The Princess of Wales cut an elegant figure as she visited a college in Derby alongside Captain Preet Chandi MBE to celebrate the Army officer’s return from her solo expedition across Antarctica.
Kate, 41, was patron of Capt Chandi’s expedition, where she broke the world record for the furthest unsupported solo polar ski expedition in history after covering 922 miles in 70 days and 16 hours.
Looking typically stylish, the royal mother-of-three opted for a white £69.99, double-breasted blazer from Zara for the engagement. Kate debuted a now favoured red version of the jacket in 2020.
Kate looked effortlessly elegant in the statement jacket, which she teamed with navy trousers and a white top, as well as recycled £120 Veja trainers.
Adding a touch of glitz to her ensemble, the mother-of-three sported a pair of dainty stud earrings, while wearing a smattering of glamorous makeup.
The princess joined students as they took part in some activities which bring to life the expedition and how Capt Chandi prepared for it, including some examples of how she trained and the types of food she consumed.
Removing her jacket, Kate tried her hand at tyre pulling, admitting: ‘I need to do some training.’
Finally, Capt Chandi and Kate chatted to a group of Year 11 and Year 13 students about building resilience and mental wellbeing in all aspects of life.

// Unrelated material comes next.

DFT results

MgCu2-type SrPt$_{2}$, neutral platinum-site vacancy, 24-atom host supercell by optB88-vdW => DOS within ~0.4 eV of E$_{F}$ 0.527 states/eV per atom
fcc lanthanum, substitutional cadmium, 1 out of 27 by DFT-LDA => DOS within ~0.4 eV of E$_{F}$ 1.687 states/eV per atom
First-principles data

We ran r²SCAN+rVV10 on zinc-blende InP (F-43m) and found that its magnetization M is 0.00 Bohr magnetons per atom. When LiCu2Bi8Sb (No. 156) is calculated with r²SCAN+rVV10, the magnetization M is 0.00 Bohr magnetons per atom. We ran DFT-r2SCAN on Li4C4Bi (No. 166) and found that its magnetization M is 0.00 Bohr magnetons per atom. We ran DFT-r2SCAN on Ba3Y2O6 (No. 139) and found that its magnetization M is 0.00 Bohr magnetons per atom. When ZnGa2GeAs4 (No. 121) is calculated with HSE06+D3, the magnetization M is 0.00 Bohr magnetons per atom. We ran DFT-r2SCAN on Ba2La2Sc2HfRu2As2O8 (No. 139) and found that its magnetization M is 0.00 Bohr magnetons per atom. When Sr2SbI (R-3m) is calculated with r²SCAN+rVV10, the magnetization M is 0.00 Bohr magnetons per atom. We ran DFT-r2SCAN on CoBe6 (No. 148) and found that its magnetization M is 0.00 Bohr magnetons per atom. We ran DFT-r2SCAN on PbCeN (No. 129) and found that its magnetization M is 0.00 Bohr magnetons per atom. We ran DFT-r2SCAN on Sr3FeVReO9 (No. 186) and found that its magnetization M is 0.00 Bohr magnetons per atom. When Cr2SiO5 (No. 2) is calculated with DFT-r2SCAN, the magnetization M is 0.00 Bohr magnetons per atom. When lead titanate (PbTiO3) (No. 186) is calculated with r²SCANh, the magnetization M is 0.00 Bohr magnetons per atom.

The princess has long been an advocate of the huge impact the outdoors can have on our wellbeing and the life skills it nurtures, such as confidence and resilience.
She is committed to promoting this to young people, including through her work with organisations such as the Scouts, of which she is joint President.

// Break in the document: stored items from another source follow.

{"compound": "polar orthorhombic (Pca21) HfO2 with Al on 3.12% of the cation sites and Nb on 3.12% of the cation sites", "system": "stress-free, one quasi-random Hf30AlNbO64 cell, uniform polarization reversal with oxygen crossing the cation planes, through Pbcm", "method": "r2SCAN+rVV10", "mean anion shift relative to the cation sublattice [Å]": 0.712, "anion effective charge Z_eff averaged over its displacement [e]": -2.04}
{"compound": "HfO2, polar orthorhombic Pca21 structure, O sublattice 1.56% vacant with no charge compensation", "system": "(111) film at 0% biaxial strain, Hf32O63 cell, uniform polarization reversal with oxygen crossing the cation planes, through Pbcm", "method": "r2SCAN+rVV10", "mean anion shift relative to the cation sublattice [Å]": 0.690, "anion effective charge Z_eff averaged over its displacement [e]": -2.05}
{"compound": "polar orthorhombic (Pca21) HfO2 with Mg on 3.12% of the cation sites and compensating vacancies on 1.56% of the O sites", "system": "(111) film at +1% biaxial strain, one quasi-random Hf31MgO63 cell, uniform polarization reversal with oxygen crossing the cation planes, through Pbcm", "method": "r2SCAN+rVV10", "mean anion shift relative to the cation sublattice [Å]": 0.718, "anion effective charge Z_eff averaged over its displacement [e]": -2.02}
{"compound": "polar orthorhombic (Pca21) Hf0.5Zr0.5O2 with Sc on 6.25% of the cation sites and compensating vacancies on 1.56% of the O sites", "system": "film orientation (001), biaxial strain 0%, one Hf15Zr15Sc2O63 SQS, switching path: uniform, via Pbcm, oxygen through the cation planes", "method": "r2SCAN+rVV10", "mean anion shift relative to the cation sublattice [Å]": 0.703, "anion effective charge Z_eff averaged over its displacement [e]": -2.02}
{"compound": "charge-compensated Ga/Sc co-doped polar orthorhombic ZrO2 (Pca2_1) with Ga on 3.12% and Sc on 3.12% of cation sites and vacancies on 1.56% of O sites", "system": "stress-free cell, one SQS of composition Zr30GaScO63, uniform +P to -P reversal, polar ↔ spacer layers", "method": "r2SCAN+rVV10", "mean anion shift relative to the cation sublattice [Å]": 0.517, "anion effective charge Z_eff averaged over its displacement [e]": -1.97}
{"compound": "polar orthorhombic (Pca21) ZrO2 with Sn on 25% of the cation sites", "system": "stress-free, one quasi-random Zr24Sn8O64 cell, uniform polarization reversal with oxygen crossing the cation planes, through Pbcm", "method": "r2SCAN+rVV10", "mean anion shift relative to the cation sublattice [Å]": 0.838, "anion effective charge Z_eff averaged over its displacement [e]": -2.05}
{"compound": "HfO2:Ce in the polar orthorhombic phase at 12.5% cation substitution, the dopants filling adjacent (010) cation planes in turn", "system": "uniform switching with interconversion of polar and spacer layers, Hf28Ce4O64 supercell, no external stress", "method": "r2SCAN+rVV10", "mean anion shift relative to the cation sublattice [Å]": 0.531, "anion effective charge Z_eff averaged over its displacement [e]": -1.93}
{"compound": "Al-substituted polar orthorhombic HfO2 with Al on 6.25% of cation sites, having compensating vacancies on 1.56% and uncompensated vacancies on 1.56% of its O sites", "system": "stress-free cell, one SQS of composition Hf30Al2O62, uniform +P to -P reversal, polar ↔ spacer layers", "method": "r2SCAN+rVV10", "mean anion shift relative to the cation sublattice [Å]": 0.491, "anion effective charge Z_eff averaged over its displacement [e]": -1.96}
{"compound": "polar orthorhombic (Pca21) Hf0.5Zr0.5O2 with Ti on 6.25% of the cation sites", "system": "stress-free, one quasi-random Hf15Zr15Ti2O64 cell, uniform polarization reversal with oxygen crossing the cation planes, through Pbcm", "method": "r2SCAN+rVV10", "mean anion shift relative to the cation sublattice [Å]": 0.698, "anion effective charge Z_eff averaged over its displacement [e]": -2.03}
{"compound": "Ca-substituted polar orthorhombic ZrO2 with Ca on 3.12% of cation sites, having compensating vacancies on 1.56% and uncompensated vacancies on 1.56% of its O sites", "system": "0 GPa, one Zr31CaO62 quasirandom supercell, spatially uniform +P to −P switching, cross-plane oxygen motion through Pbcm", "method": "r2SCAN+rVV10", "mean anion shift relative to the cation sublattice [Å]": 0.716, "anion effective charge Z_eff averaged over its displacement [e]": -2.00}
{"compound": "wurtzite AlN containing 41.7 at.% lutetium relative to total cations", "system": "unstressed, one Al28Lu20N48 SQS, uniform polarity inversion across the flat-layer hexagonal state", "method": "r2SCAN+rVV10", "mean anion shift relative to the cation sublattice [Å]": 1.073, "anion effective charge Z_eff averaged over its displacement [e]": -3.02}
{"compound": "wurtzite GaN containing 16.7 at.% dysprosium relative to total cations", "system": "unstressed, one Ga40Dy8N48 SQS, uniform polarity inversion across the flat-layer hexagonal state", "method": "r2SCAN+rVV10", "mean anion shift relative to the cation sublattice [Å]": 1.242, "anion effective charge Z_eff averaged over its displacement [e]": -2.99}
{"compound": "polar orthorhombic (Pca21) HfO2 with Pb on 6.25% of the cation sites and compensating vacancies on 3.12% of the O sites", "system": "0 GPa, one Hf30Pb2O62 quasirandom supercell, spatially uniform +P to −P switching, cross-plane oxygen motion through Pbcm", "method": "r2SCAN+rVV10", "mean anion shift relative to the cation sublattice [Å]": 0.662, "anion effective charge Z_eff averaged over its displacement [e]": -2.10}
{"compound": "polar orthorhombic (Pca21) HfO2 with Al on 6.25% of the cation sites and compensating vacancies on 1.56% of the O sites", "system": "(111) film at 0% biaxial strain, one quasi-random Hf30Al2O63 cell, uniform polarization reversal with oxygen crossing the cation planes, through Pbcm", "method": "r2SCAN+rVV10", "mean anion shift relative to the cation sublattice [Å]": 0.742, "anion effective charge Z_eff averaged over its displacement [e]": -2.03}
{"compound": "Ce-substituted Pca2₁ HfO2, 6.25% of cation sites", "system": "Hf30Ce2O64 SQS (one configuration), (111) film strained biaxially by +1%, collective polarization reversal, o-t-o path", "method": "r2SCAN+rVV10", "mean anion shift relative to the cation sublattice [Å]": 0.542, "anion effective charge Z_eff averaged over its displacement [e]": -1.93}
{"compound": "wurtzite AlN containing 8.33 at.% ytterbium relative to total cations", "system": "unstressed, one Al44Yb4N48 SQS, uniform polarity inversion across the flat-layer hexagonal state", "method": "r2SCAN+rVV10", "mean anion shift relative to the cation sublattice [Å]": 1.159, "anion effective charge Z_eff averaged over its displacement [e]": -2.98}
{"compound": "Hf0.25Zr0.75O2, polar orthorhombic Pca21 structure, O sublattice 3.12% vacant with no charge compensation", "system": "0 GPa, one Zr24Hf8O62 quasirandom supercell, spatially uniform +P to −P switching, cross-plane oxygen motion through Pbcm", "method": "r2SCAN+rVV10", "mean anion shift relative to the cation sublattice [Å]": 0.693, "anion effective charge Z_eff averaged over its displacement [e]": -2.03}
{"compound": "polar orthorhombic (Pca21) ZrO2 with Y on 6.25% of the cation sites and compensating vacancies on 1.56% of the O sites", "system": "(001) film at -3% biaxial strain, one quasi-random Zr30Y2O63 cell, uniform polarization reversal with the polar and spacer layers swapping roles", "method": "r2SCAN+rVV10", "mean anion shift relative to the cation sublattice [Å]": 0.563, "anion effective charge Z_eff averaged over its displacement [e]": -2.08}
{"compound": "polar orthorhombic ZrO2 containing Ge on 3.12% of cation sites and uncompensated V_O on 3.12% of O sites", "system": "0 GPa, one Zr31GeO62 quasirandom supercell, spatially uniform +P to −P switching, cross-plane oxygen motion through Pbcm", "method": "r2SCAN+rVV10", "mean anion shift relative to the cation sublattice [Å]": 0.727, "anion effective charge Z_eff averaged over its displacement [e]": -2.06}
{"compound": "polar orthorhombic (Pca21) HfO2 with In on 12.5% of the cation sites and compensating vacancies on 3.12% of the O sites", "system": "0 GPa, one Hf28In4O62 quasirandom supercell, spatially uniform +P to −P switching, cross-plane oxygen motion through Pbcm", "method": "r2SCAN+rVV10", "mean anion shift relative to the cation sublattice [Å]": 0.735, "anion effective charge Z_eff averaged over its displacement [e]": -2.03}
{"compound": "polar orthorhombic (Pca21) ZrO2 with Mg on 3.12% of the cation sites and compensating vacancies on 1.56% of the O sites", "system": "Zr31MgO63 SQS (one configuration), (001) film strained biaxially by -1%, collective polarization reversal, o-t-o path", "method": "r2SCAN+rVV10", "mean anion shift relative to the cation sublattice [Å]": 0.555, "anion effective charge Z_eff averaged over its displacement [e]": -2.01}
{"compound": "AlN (wurtzite), La content 8.33% of all cation sites, La in alternate (0001) layers only", "system": "mechanically free, Al44La4N48 cell, homogeneous polarity inversion along the layered hexagonal pathway", "method": "r2SCAN+rVV10", "mean anion shift relative to the cation sublattice [Å]": 1.210, "anion effective charge Z_eff averaged over its displacement [e]": -2.95}
{"compound": "polar orthorhombic (Pca21) HfO2 with Sr on 3.12% of the cation sites and compensating vacancies on 1.56% of the O sites", "system": "Hf31SrO63 SQS (one configuration), (001) film strained biaxially by -3%, collective polarization reversal, o-t-o path", "method": "r2SCAN+rVV10", "mean anion shift relative to the cation sublattice [Å]": 0.561, "anion effective charge Z_eff averaged over its displacement [e]": -2.06}
{"compound": "polar orthorhombic (Pca21) Hf0.5Zr0.5O2 with Sc on 12.5% of the cation sites and compensating vacancies on 3.12% of the O sites", "system": "zero external stress, single Hf14Zr14Sc4O62 SQS cell, concerted ferroelectric switching via tetragonal geometry", "method": "r2SCAN+rVV10", "mean anion shift relative to the cation sublattice [Å]": 0.457, "anion effective charge Z_eff averaged over its displacement [e]": -1.96}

Capt Chandi covered 922 miles – 1,485km – in 70 days and 16 hours, breaking the record for the longest solo unsupported and unassisted expedition in Antarctica, according to the British Army.
Capt Chandi, dubbed ‘Polar Preet’, fell short of completing her target of going coast to coast, around 100 miles from where she was picked up.

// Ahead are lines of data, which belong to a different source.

crystal; space group; system; functional; remark; result
tetragonal (P42/nmc) Hf0.5Zr0.5O2 doped with 37.5 at.% Ti (cation basis); -; stress-free, one quasi-random Ti12Hf10Zr10O64 cell; r²SCAN; "the same calculation in r2SCAN+rVV10 missed its lab check; the tetragonal cell is distorted, and is tetragonal only on average"; energy relative to the monoclinic phase 48.4 meV per formula unit
a single Ru adatom at an A step (with a square microfacet) of Cu(111); -; -; GGA-PBEsol; the adatom is metastable, as it's lower once it enters or rearranges the surface; energy at the step's foot relative to the terrace -1.188 eV
Si0.5Ge0.5(100)-(2×1), with one H on each dimer atom; -; band of the antisymmetric Mo-O stretch of O bonded to Mo (one mode per cell) at the reacting site after the step Si-H* + MoO2Cl2 → Si-MoO2Cl* + HCl, 1.2 nm² cell; r²SCAN+rVV10; "one random arrangement of the alloy; the product may have lower forms"; "harmonic wavenumber 970 cm-1; harmonic wavenumber with D in place of H 970 cm-1"
dissociative electron capture by gaseous As(O)H2 to give As(O)H + H⁻; -; -; B2GP-PLYP-D3(BJ)//ωB97X-D3(BJ); not checked against measurements; thermochemical threshold energy at 0 K 0.90 eV
amorphous Al2O3 with 7.2 OH per 100 Å² of surface; -; reaction SiH3Cl → SiH3* + Cl*, 1.11 nm² cell; rev-vdW-DF2//r²SCAN+rVV10; "r2SCAN+rVV10 missed its lab check on barriers; a lower path may exist; includes a surface proton's move; one patch of a glass that a learned potential made; the slab has a lower form"; activation barrier (from the adsorbed state) 1.21 eV
4H-SiC; -; Ni atom occupying a C lattice site, 4H polytype, quasi-cubic (k) C site, neutral, 1e20 defects/cm³; HSE06 (partly with r²SCAN force constants) + T-matrix and Boltzmann transport; "the same calculation in r2SCAN missed its lab check; from a small supercell, whose images affect the defect strongly"; "lattice thermal conductivity at 300 K (perpendicular to c) 123 W/(m K); lattice thermal conductivity at 300 K (along c) 114 W/(m K)"
the gas-phase reaction ZnF2 + NH3 → ZnF(NH2) + HF; -; -; CCSD(T)//PBE0-D3(BJ); "not checked against measurements; the saddle lies below the separated products; the reactants first form a complex; the barrier from the reactants' complex may be much higher"; activation enthalpy at 298 K (one step, from separated reactants) -17.1 kJ/mol
gas-phase reaction NbOCl3 → NbCl3 + O; -; -; r²SCAN+rVV10//PBE0-D3(BJ); not checked against measurements; reaction enthalpy at 298 K 751.2 kJ/mol
Re at the Σ5 (001) twist grain boundary in bcc Mo; -; one solute atom per 0.99 nm²; RPBE; the same calculation in r2SCAN missed its lab check; segregation energy from a substitutional site in bulk Mo (negative if bound) (most stable site) -0.43 eV
surface-bound CH3C(O)CHCCH2 on PtSi (011) in the b < a < c axis setting, Si-terminated; -; -; RPBE//rev-vdW-DF2; the same calculation in rev-vdW-DF2 missed its lab check; "adsorption energy (negative if bound) -2.27 eV; formation energy (against CH4(g), H2O(g) and H2(g)) 5.49 eV"
interstitial O at the asymmetric 52.2° grain boundary (3 -4 0)/(2 -11 10) (Σ75) in fcc Rh; -; site ranked 116 of 164 from the most stable by a learned potential, 0.92 solute atoms per nm²; GGA-PBEsol; not checked against measurements; segregation energy from its most stable site in bulk Rh (negative if bound) -0.44 eV
a-InGaO (In:Ga = 1:2); -; "Ga atom (bonded to 5 O; to 6 O without the defect; 2.46 Å from the defect) at an O vacancy (charge +2; the missing O was bonded to 2 In and 2 Ga; nearest metals In at 2.1 Å, Ga at 2.4 Å, Ga at 2.5 Å, In at 2.5 Å and Ga at 3.6 Å)"; r²SCAN; "not checked against measurements; a learned potential made the glass; without the cell's charged background, about 0.2 eV higher per unit of positive charge; with the core hole its sign may differ"; "initial-state Ga 1s binding-energy shift (relative to its element's mean in the defect-free film) -0.14 eV; initial-state Ga 1s binding-energy shift (relative to the same atom without the defect) 0.26 eV"
SiO2 in the amorphous state; -; reaction Si-O + HBr → Si-Br + H-O of one molecule with one Si-O bond, at one 1.63 Å bond picked for a low transition state, with the attacked Si bonded to 4 O, and the leaving O to 2 Si at an angle of 122° to the bond; rev-vdW-DF2 on r²SCAN+rVV10 geometries; "the same calculation in r2SCAN+rVV10 missed its lab check on reaction energies; a learned potential made the glass"; reaction energy (from the free gas and the empty glass, negative if favourable) 0.43 eV
(0001)-oriented WZ AlN between two shorted SrVO3(001) electrodes terminated by VO2 planes; -; 8 cation planes thick, cubic perovskite SrVO3 strained to fit the film, abrupt single-domain model; LDA on r²SCAN+rVV10 geometries; "the same calculation in r2SCAN+rVV10 missed its lab check; an electrode reconstructed; sensitive to spin; includes any change in the interface's bonding"; change in the electron barrier on polarization switching (pointing away from the electrode minus toward it) 1.53 eV
elementary step Al(CH3)Cl2* + * → Al(CH3)Cl* + Cl* on Ni(111); -; -; rev-vdW-DF2; this method missed its lab check; energy of the transition state relative to the gas-phase reactant -1.77 eV
ZnInGaO4; R3m; Nb atom occupying a Zn lattice site; r²SCAN with HSE06 band edges; a further charge may be stable; "highest stable charge 3 e; lowest stable charge 1 e"
an 8-layer stack of H-MoTe2 in AbA BcB CaC AbA BcB CaC AbA BcB stacking; -; sites lettered from the bottom, anions in capitals; r²SCAN+rVV10; not checked against measurements; "interlayer binding energy (per interface) 21.75 meV/Å²; electrostatic potential step (vacuum above minus below) -367.0 mV; out-of-plane 2D polarization (positive upward) -3.249 pC/m"
the gas-phase dissociative electron attachment e⁻ + RuO2H → Ru(O)H + O⁻; -; -; PBE0-D3(BJ)//ωB97X-D3(BJ); not checked against measurements; thermochemical threshold energy at 0 K 3.53 eV
additional F adatom on Ir(111) already carrying 13.6 F atoms/nm²; -; 1.03 nm² cell; rev-vdW-DF2; -; "net Bader charge on the adsorbate -0.44 e; work function change on adsorption 0.10 eV; highest harmonic wavenumber of the adsorbate 577 cm-1"
the reaction cyclo[C(CCH2)CHCH(O)CHCH]* + O* → cyclo[C(CCH)CHCH(O)CHCH]* + OH* on Ru(10-11); -; -; harmonic transition-state theory on r²SCAN+rVV10//rev-vdW-DF2; the same calculation in rev-vdW-DF2 missed its lab check on barriers; "log10 of the forward rate constant in s⁻¹ (200 °C, per site at unit coverages) -1.3; log10 of the forward rate constant in s⁻¹ (300 °C, per site at unit coverages) 1.2; log10 of the forward rate constant in s⁻¹ (400 °C, per site at unit coverages) 2.9; log10 of the backward rate constant in s⁻¹ (300 °C, per site at unit coverages) 2.0"
one Cr atom on free-standing monolayer h-BN with a six-atom hole (one ring); -; -; rev-vdW-DF2 on r²SCAN+rVV10 geometries; the same calculation in r2SCAN+rVV10 missed its lab check; "binding energy (at its deepest site, against the free atom, positive if bound) 4.60 eV; energy relative to an adatom on the pristine sheet (at its deepest site) -4.35 eV"
interstitial O in amorphous In-Ga-Zn-O with an In:Ga:Zn atomic ratio of 3:1:1; -; at a site where it rests at charge 0 as a peroxide ion, with O bonded to In at 2.16 Å, In at 2.19 Å, and O bonded to In at 2.16 Å, In at 2.19 Å, Zn at 2.48 Å; HSE06 (relaxed in HSE06); "a learned potential made the glass; not checked against measurements, and a related check on crystals missed; one site in one model"; effective correlation energy U -0.17 eV
free-standing (001) slab of tetragonal (P42/nmc) HfO2 with 12 cation layers; -; indexed on a 3.6 × 3.6 × 5.2 Å cell, bare; r²SCAN+rVV10; "not checked against measurements; the k-mesh can miss a band edge"; "ionisation energy (mean of both faces) 7.68 eV; electron affinity (mean of both faces) 3.43 eV; calculated band gap (counting any surface states) 4.25 eV"
CoAl; Pm-3m; one F atom captured by the Al monovacancy, F next to 4 Al and 1 Co, one Co atom moved from its own site to a site of Al; r²SCAN; "not checked against measurements; run without spin, though r2SCAN would give the crystal moments; run without spin, though it lies lower with spin"; "binding energy of interstitial F to the vacancy (positive if they attract, without zero-point energy) 2.58 eV; binding energy of interstitial F to the vacancy (positive if they attract, with zero-point energy) 2.62 eV"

The 33-year-old said: ‘Mentally, it was tough knowing I didn’t have enough time to make the crossing, but the expedition was about pushing my boundaries and inspiring others to do the same, so how could I not continue?
‘I’m disappointed I ran out of time to make the crossing of Antarctica, but I did everything I could. I didn’t take a day off and pushed as hard as possible every day. I’m proud that I kept going when it was tough and I thought I couldn’t do any more.’
Capt Chandi skied for between 13 and 15 hours per day with as little as five hours’ sleep at times.